Bitcoin Stuck: Options Traders Super Bullish, Expect A Spike To $80,000

Bitcoin is in red at spot rates, moving flat inside the bull bar of May 20. While there is optimism about trend continuation, there are risks of prices tanking if buyers fail to show up. Though yesterday’s bar closed as bearish, the long lower wick suggests that prices recovered in the late NY session. In the sessions to come, the reaction at around $66,000 and $72,000 will determine the short-term trend.

Currently, Bitcoin is stable on the last day and week. Interestingly, while prices are moving sideways, participation is decent and above average at over $28 billion. Accordingly, in the days ahead, how prices react above or below the immediate reaction levels will trigger how traders engage. A spike above $72,000 will be a huge boost for sentiment, and likely to pump the average trading volume above the $50 billion level.

=-=-=-=-=

**About this task:**
Which different dollar amounts appear in the Bitcoin article, including its headline? List each one once, in order of first appearance.

**Information shown:**

=-=-=-=-=

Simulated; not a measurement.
{"formula": "HfZrCuSi4", "space_group": "Cmcm", "property": "Bader charges", "method": {"name": "r²SCAN, with Bader's analysis of the density", "program": "our DFT code", "known_error": "In our tests on over 100 crystals, our DFT code's and VASP's mean charges of an element differed by 0.01 e in the median, and by about 0.3 e at most, in perchlorates, where our DFT code's match a calculation with all the electrons."}, "notes": ["Sites are numbered by element in the order of the structure's list, and are given only where an element's atoms differ by 0.05 e or more.", "A Bader charge is not an oxidation state: in a salt it's usually smaller, and in an alloy it also counts how the atoms share the space.", "Our own script averages the atoms' charges, and gives any maximum of the density on a bond between two like atoms of a non-metal or metalloid to those atoms.", "Electrons between the atoms, as in an electride, count as an atom's unless the density has a maximum there.", "The values leave out spin–orbit coupling."], "structure": {"cell": {"a": 3.676, "b": 32.714, "c": 3.666}, "sites": [["Hf", "4c", 0, 0.0461, 0.25], ["Zr", "4c", 0, 0.3242, 0.25], ["Cu", "4c", 0, 0.75, 0.25], ["Si", "4c", 0, 0.2038, 0.25], ["Si", "4c", 0, 0.476, 0.25], ["Si", "4c", 0, 0.6111, 0.25], ["Si", "4c", 0, 0.8887, 0.25]], "relaxed_in": "r²SCAN", "starting_structure": "a calculated one, made by putting other elements into a structure from the Materials Project or the Crystallography Open Database and relaxing it with the learned potential PET-OMat"}, "values": {"mean_charges_e": {"Hf": 1.45, "Zr": 1.48, "Cu": -0.28, "Si": -0.66}, "charges_of_unlike_sites_e": {"Si1": -0.64, "Si2": -0.89, "Si3": -0.57, "Si4": -0.56}, "mean_basin_volumes_Å3": {"Hf": 13.5, "Zr": 13.7, "Cu": 12.4, "Si": 17.7}}, "ground_state": {"method": "r²SCAN", "program": "our DFT code", "energy_above_hull_meV_per_atom": 7, "magnetic_order": "none"}, "run_times": {"this_property": ["Our DFT code, r²SCAN single point with Bader charges (14 atoms, 400 k-points): 18 s on 16 vCPUs (AMD EPYC)."]}}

=-=-=-=-=

**Output of the task:**
- $80,000
- $66,000
- $72,000
- $28 billion
- $50 billion